Writing is not easy. Many people say they want to write a book, few succeed. And there’s a reason for that. It’s not unlike your New Years’ resolution to work out three times a week—a lot easier said than done. But much like getting in shape, having a writing group to foster accountability greatly increases your chances of success. Nothing gets your butt in the chair and writing like knowing there are actual human people waiting to read your next chapter. And having other people to bounce ideas off of, work out plot snags, and help foster a writing schedule does wonders for writing productivity.
So how does one find a writing group? These days we have this wonderful thing called the internet to help us. I found my current writing group through meetup.com. However before that, I actually linked up with some coworkers who also wrote, and we would meet at a café every weekend to sprint.

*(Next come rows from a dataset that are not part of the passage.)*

DFT results

Q: What does r2SCAN+D4 give for As2TeSe2 [P1]?
A: The V/N is 28.9 A^3/atom.

Task: estimate the GGA-PBE result for IrMn3Pd2 [P4/mmm, tetragonal].
Answer: V/N 14.2 A^3/atom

DFT results

formula  case  theory  remark  mean formation energy per adsorbate at 2.5 per nm², against Al(s) [eV]
Al-covered Mo(111) surface (atomic Al adlayer)  in-plane cell area 1.2 nm²  r2SCAN+rVV10//rev-vdW-DF2  not checked against measurements; lies above a mixture of thinner and denser layers in rev-vdW-DF2  -1.45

First-principles data

At the HSEsol level, Co3Al2Si3O12 garnet shows a spin contribution to the Co magnetic moment of 2.68 μ_B. According to revTPSS, YCo3B2 (P6/mmm) has a spin contribution to the Co magnetic moment of 0.00 μ_B. According to GGA-PBE, CoGa2O4 (Imma) has a spin contribution to the Co magnetic moment of 2.43 μ_B. According to r2SCAN+rVV10, the sodium cobalt oxide Na7Co2O6 (C2/c) has a spin contribution to the Co magnetic moment of 2.48 μ_B and a spin contribution to the O magnetic moment of 0.26 μ_B. Experimentally, Co2MnSn (Fm-3m) has an ordered moment of 0.75 μB (L2_1, for Co) and an ordered moment of 4 μB (L2_1, for Mn). According to r2SCANh, Co2MnSn (Fm-3m) has a spin contribution to the Co magnetic moment of 1.64 μ_B and a spin contribution to the Mn magnetic moment of 3.91 μ_B. At the PBE+U level, spinel tricobalt tetrasulfide shows a spin contribution to the Co magnetic moment of 2.28 μ_B. At the r²SCAN level, the lutetium cobalt boride LuCo3B2 (P6/mmm) shows a spin contribution to the Co magnetic moment of 0.58 μ_B. In experiments on Ba2CoWO6 (Fm-3m), the ordered moment is 2 μB (cubic double perovskite, rock-salt ordered, powder, for Co, 2 K, neutron diffraction). At the PBE+U level, Ba2CoWO6 (Fm-3m) shows a spin contribution to the Co magnetic moment of 2.61 μ_B. According to vdW-DF2, FeSi-type cobalt monosilicide has a spin contribution to the Co magnetic moment of 0.00 μ_B. In experiments on CoTiO3 (R-3), the ordered moment is 3.08 μB (for Co, at 1.5 K, by neutron diffraction, on a powder). According to r2SCAN+U, CoTiO3 (cobalt titanate) (R-3) has a spin contribution to the Co magnetic moment of 2.59 μ_B. At the HSE level, CoP (Pnma) shows a spin contribution to the Co magnetic moment of 0.41 μ_B. Experimentally, Co3Sn2S2 (R-3m) has an ordered moment of 0.3 μB (rhombohedral shandite, for Co, earlier transport measurements as cited). At the HSE level, the cobalt tin sulfide Co3Sn2S2 (R-3m) shows a spin contribution to the Co magnetic moment of 1.29 μ_B. According to r2SCAN+D4, CoCO3 (cobalt carbonate) (R-3c) has a spin contribution to the Co magnetic moment of 2.58 μ_B. In experiments on Co (P63/mmc), the ordered moment is 1.71 μB (powder, for Co). At the GGA-PBEsol level, hcp Co (P63/mmc) shows a spin contribution to the Co magnetic moment of 1.64 μ_B. According to r2SCAN+D3, the lanthanum cobalt germanide LaCoGe3 (I4mm) has a spin contribution to the Co magnetic moment of 0.00 μ_B. Measurements on Co2TiSn (Fm-3m) find an ordered moment of 1.03 μB (for Co, Moment per Co). At the RPBE level, Heusler Co2TiSn (Fm-3m) shows a spin contribution to the Co magnetic moment of 1.10 μ_B and a spin contribution to the Ti magnetic moment of 0.09 μ_B.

Simulation summary

We ran SevenNet-l3i5 (machine-learned potential) on SnGe4Se4Te (space group R3m, No. 160) (+1.5% biaxial strain in the (0001) plane, other dimensions held) and found that its energy relative to the unstrained structure is 3.657 meV/atom and its mean in-plane stress (negative in compression) is 1.474 GPa.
Formula & Space group & Theory & E_f [eV/atom] & measured \\
\hline
Ac₂ZnO₂Br₄ & P-4m2 & r2SCAN meta-GGA & -2.52 & - \\
CdLiSb & F-43m & r2SCAN meta-GGA & -0.48 & - \\
ZnK₄As₂ & R-3m & r2SCAN+rVV10 & -0.57 & - \\
GaCoNi₂Se₄ & Cm & r2SCAN meta-GGA & -0.39 & - \\
BaInSn & Imm2 & r2SCAN meta-GGA & -0.67 & - \\
Al₅V₁₁ & Pm-3m & r2SCAN meta-GGA & -0.26 & - \\
USi2 & I41/amd & r2SCAN meta-GGA & -0.42 & formation enthalpy -131 kJ/mol (direct-reaction calorimetry) \\
Ti₃Eu₄O₁₀ & I4/mmm & r2SCAN meta-GGA & -3.42 & - \\
Ta₂Hf₃O₁₁ & P-1 & r2SCAN meta-GGA & -3.33 & - \\
Ta₉Te₄ & R-3m & r2SCAN+rVV10 & -0.01 & - \\
CuTaSi₂ & P4/nmm & r2SCAN meta-GGA & -0.36 & - \\
AlCuLi₄S₄ & P2₁/m & GGA-PBE & -1.13 & - \\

Nanowrimo is also another way to foster that sense of community, even if virtually, through the writing forums.
And now that you’ve found a writing group, how do you know if it’s the right writing group? Here are some things to consider: Are these people who you feel encourage your creativity, or are they constantly tearing your writing apart and leaving you feeling defeated? Do they write what you write? Do they get what you're going for artistically? Are they on the same page when it comes to turning writing into a career vs. writing as a hobby? What about skill level? Can you learn from them and do you respect their opinion?
Equally important is your contribution to the writer’s group. When it comes to the craft we writers can get quite chatty. It’s nothing for a group to spend hours analyzing a piece of work, and a meet up of more than a few people usually won’t be able to get through everyone’s work in one session. Some days you’ll give feedback, and some days you’ll receive it, and this should be balanced so that everyone gets to feel seen and heard. It’s common for writing circles to read each other’s work ahead of time. Do your best to get your work to your circle in a timely manner so they have a chance to give in depth feedback, and by the same token do your circle the common courtesy of reading their work more than five minutes before your meeting if this is the method your group settles on.
It can be tempting to keep your work clutched close against your chest, but in the end you may be doing yourself a great disservice by not joining a group.